## Work task
According to the post on eliminating pre-dispatch weight, which parameter, chosen by the user, would replace pre-dispatch weight once it is removed from extrinsics?
──────── Text section ────────
Eliminating pre-dispatch weight

Ever since the decision was made that gas metering is too much of an overhead for the runtime we accepted the fact that we always need to know the pre-dispatch weight of every extrinsic. This forces developers to write benchmarks for every extrinsic and introduces room for mistakes while writing those benchmarks.

That said, @pepyakin came up with a way to do gas metering with less than 5% overhead. This opens up the possibility to remove pre-dispatch weight from extrinsics and replace it with a computation_limit parameter that needs to be chosen by the user. We will help choosing the value by providing dry-run functionality.

Imagine how much easier writing a runtime becomes when you don’t need to care about writing benchmarks or doing something non linear by accident and DoSing your chain in the process.

However, there is one obstacle left that I want to address in this post: We are currently adding another dimension to weight: bandwidth. Essentially this means the contribution of an extrinsic to the PoV. It is planned to determine a pre-dispatch bandwidth using benchmarks just as we do for computation (that we want to eliminate with gas metering). This prevents our plan of freeing developers from writing benchmarks. However, there is no need to have a pre-dispatch bandwidth because we can just add a bandwidth_limit parameter to an extrinsic and do the metering completely dynamic.

While we need to go to great length to make computation/gas metering low overhead (see the linked post by @pepyakin ) it is much easier for bandwidth and we should not force developers to come up with a pre-dispatch worst case for it. What we can do is the following:

  1. Have every storage item bounded by MaxEncodedLen (we are working on this anyways).
  2. The runtime itself dynamically meters storage accesses whenever an item is read: Before reading MaxEncodedLen it used to make sure that we can actually do this read with the remaining limit. It is immediately corrected after reading the value to the real size. A yet better solution would be if our trie would allow reading the size without putting the whole value into the witness. But that is not the case right now.
  3. After the extrinsic is applied we correct the bandwidth to the actual value with feedback from the block builder pov_len_1 - pov_len_0. This will always be lower because it accounts for values already in the witness.

In contrast to computation metering we can do the bandwidth metering completely within the parachains runtime: The size of a PoV is objective and will just be rejected by all relay chain validators if it is too big (parachchain’s runtime doesn’t properly regulate it). Computation on the other hand is subjective when measured by time and therefore gas metering needs to be applied by the (relay chain) client.

tl;dr: We have a chance to get rid of per-extrinsic benchmarks and we should seriously think about taking it. We will still need benchmarks for host functions and wasm instructions but that doesn’t concern runtime developers.

5 Likes

I will love this. Benchmarking is not only time consuming but can be super hard to get it right for any non trivial amount of code with some branches and loops.
──────── Source material ────────
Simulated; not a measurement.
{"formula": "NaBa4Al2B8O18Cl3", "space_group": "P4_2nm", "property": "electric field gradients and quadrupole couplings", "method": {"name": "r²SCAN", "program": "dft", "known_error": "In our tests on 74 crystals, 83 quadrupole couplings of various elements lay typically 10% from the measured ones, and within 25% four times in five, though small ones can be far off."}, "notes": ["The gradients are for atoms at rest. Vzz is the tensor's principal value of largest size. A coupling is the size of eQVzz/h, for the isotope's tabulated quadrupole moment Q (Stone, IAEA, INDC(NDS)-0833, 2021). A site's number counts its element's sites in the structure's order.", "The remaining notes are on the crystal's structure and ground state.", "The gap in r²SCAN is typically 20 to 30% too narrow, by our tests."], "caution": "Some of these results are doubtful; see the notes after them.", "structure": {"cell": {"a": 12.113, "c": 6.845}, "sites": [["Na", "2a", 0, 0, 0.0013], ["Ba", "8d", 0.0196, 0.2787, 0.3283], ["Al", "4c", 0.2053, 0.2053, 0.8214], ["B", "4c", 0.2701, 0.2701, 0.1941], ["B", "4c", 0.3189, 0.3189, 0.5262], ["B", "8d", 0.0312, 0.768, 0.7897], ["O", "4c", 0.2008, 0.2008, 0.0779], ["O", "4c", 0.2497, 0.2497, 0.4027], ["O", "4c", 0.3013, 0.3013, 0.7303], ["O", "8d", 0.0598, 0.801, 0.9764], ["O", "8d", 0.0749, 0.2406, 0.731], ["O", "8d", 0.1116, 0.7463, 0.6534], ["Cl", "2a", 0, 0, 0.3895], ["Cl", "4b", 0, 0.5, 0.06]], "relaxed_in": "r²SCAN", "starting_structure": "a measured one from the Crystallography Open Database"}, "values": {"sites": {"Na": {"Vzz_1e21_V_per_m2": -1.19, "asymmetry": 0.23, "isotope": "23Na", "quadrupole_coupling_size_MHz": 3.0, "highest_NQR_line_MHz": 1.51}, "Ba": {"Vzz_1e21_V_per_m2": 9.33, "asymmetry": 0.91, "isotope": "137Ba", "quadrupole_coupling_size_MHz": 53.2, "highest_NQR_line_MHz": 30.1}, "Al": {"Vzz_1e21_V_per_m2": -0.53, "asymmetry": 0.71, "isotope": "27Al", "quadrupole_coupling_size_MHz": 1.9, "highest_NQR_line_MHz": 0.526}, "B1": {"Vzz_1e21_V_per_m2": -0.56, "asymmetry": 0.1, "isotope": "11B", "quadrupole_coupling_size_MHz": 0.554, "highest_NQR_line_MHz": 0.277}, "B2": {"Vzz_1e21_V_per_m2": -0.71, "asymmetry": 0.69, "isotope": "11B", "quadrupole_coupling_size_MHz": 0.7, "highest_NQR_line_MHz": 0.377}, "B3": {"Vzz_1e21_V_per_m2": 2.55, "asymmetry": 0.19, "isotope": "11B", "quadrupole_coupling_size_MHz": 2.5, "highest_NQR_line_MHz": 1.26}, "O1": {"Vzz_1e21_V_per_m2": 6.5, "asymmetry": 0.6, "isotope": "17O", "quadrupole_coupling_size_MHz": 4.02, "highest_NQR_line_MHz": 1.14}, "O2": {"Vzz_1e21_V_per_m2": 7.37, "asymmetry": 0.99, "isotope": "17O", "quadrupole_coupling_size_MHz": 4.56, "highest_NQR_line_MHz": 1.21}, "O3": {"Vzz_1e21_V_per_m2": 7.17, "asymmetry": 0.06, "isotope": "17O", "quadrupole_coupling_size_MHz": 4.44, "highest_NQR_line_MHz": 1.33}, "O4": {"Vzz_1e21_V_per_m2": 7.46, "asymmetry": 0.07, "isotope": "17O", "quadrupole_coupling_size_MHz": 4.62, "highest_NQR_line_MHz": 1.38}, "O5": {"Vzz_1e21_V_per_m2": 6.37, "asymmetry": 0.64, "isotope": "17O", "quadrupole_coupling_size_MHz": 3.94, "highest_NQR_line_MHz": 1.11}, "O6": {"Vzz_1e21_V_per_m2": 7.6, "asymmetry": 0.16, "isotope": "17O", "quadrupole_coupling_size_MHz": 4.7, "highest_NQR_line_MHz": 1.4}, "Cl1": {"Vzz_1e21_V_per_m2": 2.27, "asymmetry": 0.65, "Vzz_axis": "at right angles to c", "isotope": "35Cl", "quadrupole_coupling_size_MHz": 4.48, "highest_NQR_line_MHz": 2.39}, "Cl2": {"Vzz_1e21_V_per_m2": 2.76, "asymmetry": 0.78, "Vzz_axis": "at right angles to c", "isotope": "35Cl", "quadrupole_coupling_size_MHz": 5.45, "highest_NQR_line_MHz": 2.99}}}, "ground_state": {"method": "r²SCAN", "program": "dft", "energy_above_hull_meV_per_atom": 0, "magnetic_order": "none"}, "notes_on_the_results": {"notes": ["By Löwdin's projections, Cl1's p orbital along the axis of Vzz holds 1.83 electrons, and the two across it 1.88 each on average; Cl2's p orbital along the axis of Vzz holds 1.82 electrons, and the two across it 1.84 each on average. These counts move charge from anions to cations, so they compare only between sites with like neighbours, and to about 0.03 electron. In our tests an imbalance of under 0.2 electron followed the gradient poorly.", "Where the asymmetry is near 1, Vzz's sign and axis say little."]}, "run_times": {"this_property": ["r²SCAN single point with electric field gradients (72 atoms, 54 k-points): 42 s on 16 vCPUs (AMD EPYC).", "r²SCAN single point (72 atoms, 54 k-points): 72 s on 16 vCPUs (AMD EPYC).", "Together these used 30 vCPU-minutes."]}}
────────
## Answer space
The computation_limit parameter.